◆ **TASK DIRECTIONS**
You are asked to write out the entries exactly as they are given.

══ PROVIDED RECORDS

First-principles data

| Compound | Symmetry | System | Functional | Remark | Result | expt. |
|---|---|---|---|---|---|---|
| CsLi2Bi | Pmmn, No. 59 | - | r²SCAN | - | average volume per atom 34 Å³ per atom | - |
| ordered BeTe0.75Se0.25 | Amm2, No. 38 | - | PBEsol | - | average volume per atom 22 Å³ per atom | - |
| BaPb3Se4 | Cmmm, No. 65 | - | LDA | doubtful | conduction-band effective mass 0.13 m0 | - |
| CuPt-ordered Ga0.5Al0.5As | - | - | PET-OMat-S (machine-learned potential) | - | average κ_L at 300 K 33.93 W/(m·K); lattice thermal conductivity perpendicular to the c axis at 300 K 35.81 W/(m·K); κ_ph ∥ c at 300 K 30.17 W/(m·K); average κ_L at 300 K (isotopically pure) 34.43 W/(m·K) | Ga0.5Al0.5As (alloy, F-43m): thermal conductivity 11 W/(m K) (alloy) |
| Ba2CuPdSn6 | Amm2, No. 38 | - | PBEsol | - | theoretical energy gap 0.0 eV | - |
| CsAgO2 | C2/c, No. 15 | - | HSE06 | - | minimum optical phonon frequency ω_min at the Γ point (imaginary modes negative) 50.02 cm⁻¹ | - |
| ZnAgCu | I4mm | - | LDA | doubtful | mean magnitude of the group velocity on the Fermi surface 12.27 10⁵ m/s | - |
| HfSe2Cl2 | P-1, No. 2 | - | HISS+SOC | - | theoretical minimum vertical band gap 2.708 eV | - |
| Zn5OSe4 | I-4m2, No. 119 | - | r²SCAN | - | harmonic average of the effective mass of holes over crystal directions 0.313 m0 | - |
| LuRu3B | Pm-3m, No. 221 | at the lattice parameters of HfRu3B | r²SCAN | without LO-TO splitting | highest phonon wavenumber at q = 0 (without LO–TO splitting) 608 cm⁻¹ | - |
| W3Cr | Fm-3m, No. 225 | - | OFR2 | - | average DOS within approximately ±0.2 eV of the Fermi level 0.507 states/eV per atom | - |
| SrHg2O3 | Immm, No. 71 | - | HSE06 | doubtful: it includes the strain energy of another functional's geometry | formation energy -1.0 eV atom⁻¹ | - |
| NaLi2Se3S6 | Imm2 | - | MACE-MPA-0 (machine-learned potential) | doubtful: it relaxed to a cell whose proportions differ from the given one's by over 8% | average volume per atom 25 Å³ per atom | - |
| TiMoSi4 | P4/mmm, No. 123 | - | r²SCAN | - | average volume per atom 14 Å³ per atom | - |
| LaAg | Cmcm, No. 63 | - | AM05 | - | average volume per atom 27 Å³ per atom | LaAg (Pm-3m): volume 26.58 Å³/atom (diffraction) |
| MgZrRu4 | F-43m, No. 216 | - | r²SCAN | - | minimum optical phonon frequency ω_min at the Γ point (imaginary modes negative) 57.69 cm⁻¹ | - |
| ZnCuAg4 | C2/m, No. 12 | - | r²SCAN | without LO-TO splitting | highest phonon wavenumber at q = 0 (without LO–TO splitting) 186 cm⁻¹ | - |
| BaSrAuGa | R3m, No. 160 | - | PBEsol | - | resistivity ρ at 300 K 61 micro-ohm cm | - |
| MnCo5P | P4/mmm, No. 123 | - | MACE-MPA-0 (machine-learned potential) | without LO-TO splitting | highest phonon wavenumber at q = 0 (without LO–TO splitting) 381 cm⁻¹ | - |
| 2H-SiC | P63mc | +2.4% biaxial strain in the (11-20) plane | PBEsol | - | total energy per atom referenced to zero strain 19.91 meV/atom; half-trace of the in-plane stress tensor (compression negative) 12.41 GPa | - |
| Nb2W3Ta4 | P-3m1, No. 164 | - | N12 | - | formation energy -0.1 eV atom⁻¹ | - |
| SrTaO2 | C2/m, No. 12 | - | vdW-DF-C09 | - | average DOS within approximately ±0.4 eV of the Fermi level 0.500 states/eV per atom | - |
| HfSnSe2Te2 | P-3m1, No. 164 | - | rVV10 | without LO-TO splitting | highest phonon wavenumber at q = 0 (without LO–TO splitting) 188 cm⁻¹ | - |
| LaPtN | P42/mmc, No. 131 | - | MACE-MPA-0 (machine-learned potential) | - | Hill-averaged shear modulus G_H 35.54 GPa; Young's modulus E in the Hill approximation 95.86 GPa; C11 183.0 GPa; C12 100.5 GPa; C13 64.52 GPa; C33 143.2 GPa | - |
| NbVW | P3m1, No. 156 | - | HSE06 | doubtful: it includes the strain energy of another functional's geometry | formation energy 0.0 eV atom⁻¹ | - |
| Mg2NiCu | Fm-3m, No. 225 | - | r²SCAN | without LO-TO splitting | highest phonon wavenumber at q = 0 (without LO–TO splitting) 310 cm⁻¹ | - |
| ZrPd2Au | I4/mmm, No. 139 | P = 10 GPa | PET-OMat-S (machine-learned potential) | without LO-TO splitting | highest phonon wavenumber at q = 0 (without LO–TO splitting) 195 cm⁻¹ | - |
| ordered K0.5Na0.5CuSe | P-3m1, No. 164 | - | MACE-MPA-0 (machine-learned potential) | - | average volume per atom 23 Å³ per atom | - |
| BaCu2BP | I4mm, No. 107 | at the lattice parameters of BaIr2BP | r²SCAN | - | ⟨d_NN⟩ 2.400 Å; average of the 4 shortest interatomic distances from the Cu site 2.228 Å | - |
| Au2S | Pn-3m, No. 224 | P = 4 GPa | GW (G0W0@PBEsol) | - | theoretical energy gap 2.6 eV | - |
| MgZrTeO6 | P312, No. 149 | under biaxial strain of +1% in the (11-20) plane | r²SCAN | without LO-TO splitting | highest phonon wavenumber at q = 0 (without LO–TO splitting) 670 cm⁻¹ | - |
| Na2YSbO4 | P2/m, No. 10 | - | WC | - | average volume per atom 14 Å³ per atom | - |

════

◆ **RESPONSE TO THIS EXERCISE**
First-principles data

| Compound | Symmetry | System | Functional | Remark | Result | expt. |
|---|---|---|---|---|---|---|
| CsLi2Bi | Pmmn, No. 59 | - | r²SCAN | - | average volume per atom 34 Å³ per atom | - |
| ordered BeTe0.75Se0.25 | Amm2, No. 38 | - | PBEsol | - | average volume per atom 22 Å³ per atom | - |
| BaPb3Se4 | Cmmm, No. 65 | - | LDA | doubtful | conduction-band effective mass 0.13 m0 | - |
| CuPt-ordered Ga0.5Al0.5As | - | - | PET-OMat-S (machine-learned potential) | - | average κ_L at 300 K 33.93 W/(m·K); lattice thermal conductivity perpendicular to the c axis at 300 K 35.81 W/(m·K); κ_ph ∥ c at 300 K 30.17 W/(m·K); average κ_L at 300 K (isotopically pure) 34.43 W/(m·K) | Ga0.5Al0.5As (alloy, F-43m): thermal conductivity 11 W/(m K) (alloy) |
| Ba2CuPdSn6 | Amm2, No. 38 | - | PBEsol | - | theoretical energy gap 0.0 eV | - |
| CsAgO2 | C2/c, No. 15 | - | HSE06 | - | minimum optical phonon frequency ω_min at the Γ point (imaginary modes negative) 50.02 cm⁻¹ | - |
| ZnAgCu | I4mm | - | LDA | doubtful | mean magnitude of the group velocity on the Fermi surface 12.27 10⁵ m/s | - |
| HfSe2Cl2 | P-1, No. 2 | - | HISS+SOC | - | theoretical minimum vertical band gap 2.708 eV | - |
| Zn5OSe4 | I-4m2, No. 119 | - | r²SCAN | - | harmonic average of the effective mass of holes over crystal directions 0.313 m0 | - |
| LuRu3B | Pm-3m, No. 221 | at the lattice parameters of HfRu3B | r²SCAN | without LO-TO splitting | highest phonon wavenumber at q = 0 (without LO–TO splitting) 608 cm⁻¹ | - |
| W3Cr | Fm-3m, No. 225 | - | OFR2 | - | average DOS within approximately ±0.2 eV of the Fermi level 0.507 states/eV per atom | - |
| SrHg2O3 | Immm, No. 71 | - | HSE06 | doubtful: it includes the strain energy of another functional's geometry | formation energy -1.0 eV atom⁻¹ | - |
| NaLi2Se3S6 | Imm2 | - | MACE-MPA-0 (machine-learned potential) | doubtful: it relaxed to a cell whose proportions differ from the given one's by over 8% | average volume per atom 25 Å³ per atom | - |
| TiMoSi4 | P4/mmm, No. 123 | - | r²SCAN | - | average volume per atom 14 Å³ per atom | - |
| LaAg | Cmcm, No. 63 | - | AM05 | - | average volume per atom 27 Å³ per atom | LaAg (Pm-3m): volume 26.58 Å³/atom (diffraction) |
| MgZrRu4 | F-43m, No. 216 | - | r²SCAN | - | minimum optical phonon frequency ω_min at the Γ point (imaginary modes negative) 57.69 cm⁻¹ | - |
| ZnCuAg4 | C2/m, No. 12 | - | r²SCAN | without LO-TO splitting | highest phonon wavenumber at q = 0 (without LO–TO splitting) 186 cm⁻¹ | - |
| BaSrAuGa | R3m, No. 160 | - | PBEsol | - | resistivity ρ at 300 K 61 micro-ohm cm | - |
| MnCo5P | P4/mmm, No. 123 | - | MACE-MPA-0 (machine-learned potential) | without LO-TO splitting | highest phonon wavenumber at q = 0 (without LO–TO splitting) 381 cm⁻¹ | - |
| 2H-SiC | P63mc | +2.4% biaxial strain in the (11-20) plane | PBEsol | - | total energy per atom referenced to zero strain 19.91 meV/atom; half-trace of the in-plane stress tensor (compression negative) 12.41 GPa | - |
| Nb2W3Ta4 | P-3m1, No. 164 | - | N12 | - | formation energy -0.1 eV atom⁻¹ | - |
| SrTaO2 | C2/m, No. 12 | - | vdW-DF-C09 | - | average DOS within approximately ±0.4 eV of the Fermi level 0.500 states/eV per atom | - |
| HfSnSe2Te2 | P-3m1, No. 164 | - | rVV10 | without LO-TO splitting | highest phonon wavenumber at q = 0 (without LO–TO splitting) 188 cm⁻¹ | - |
| LaPtN | P42/mmc, No. 131 | - | MACE-MPA-0 (machine-learned potential) | - | Hill-averaged shear modulus G_H 35.54 GPa; Young's modulus E in the Hill approximation 95.86 GPa; C11 183.0 GPa; C12 100.5 GPa; C13 64.52 GPa; C33 143.2 GPa | - |
| NbVW | P3m1, No. 156 | - | HSE06 | doubtful: it includes the strain energy of another functional's geometry | formation energy 0.0 eV atom⁻¹ | - |
| Mg2NiCu | Fm-3m, No. 225 | - | r²SCAN | without LO-TO splitting | highest phonon wavenumber at q = 0 (without LO–TO splitting) 310 cm⁻¹ | - |
| ZrPd2Au | I4/mmm, No. 139 | P = 10 GPa | PET-OMat-S (machine-learned potential) | without LO-TO splitting | highest phonon wavenumber at q = 0 (without LO–TO splitting) 195 cm⁻¹ | - |
| ordered K0.5Na0.5CuSe | P-3m1, No. 164 | - | MACE-MPA-0 (machine-learned potential) | - | average volume per atom 23 Å³ per atom | - |
| BaCu2BP | I4mm, No. 107 | at the lattice parameters of BaIr2BP | r²SCAN | - | ⟨d_NN⟩ 2.400 Å; average of the 4 shortest interatomic distances from the Cu site 2.228 Å | - |
| Au2S | Pn-3m, No. 224 | P = 4 GPa | GW (G0W0@PBEsol) | - | theoretical energy gap 2.6 eV | - |
| MgZrTeO6 | P312, No. 149 | under biaxial strain of +1% in the (11-20) plane | r²SCAN | without LO-TO splitting | highest phonon wavenumber at q = 0 (without LO–TO splitting) 670 cm⁻¹ | - |
| Na2YSbO4 | P2/m, No. 10 | - | WC | - | average volume per atom 14 Å³ per atom | - |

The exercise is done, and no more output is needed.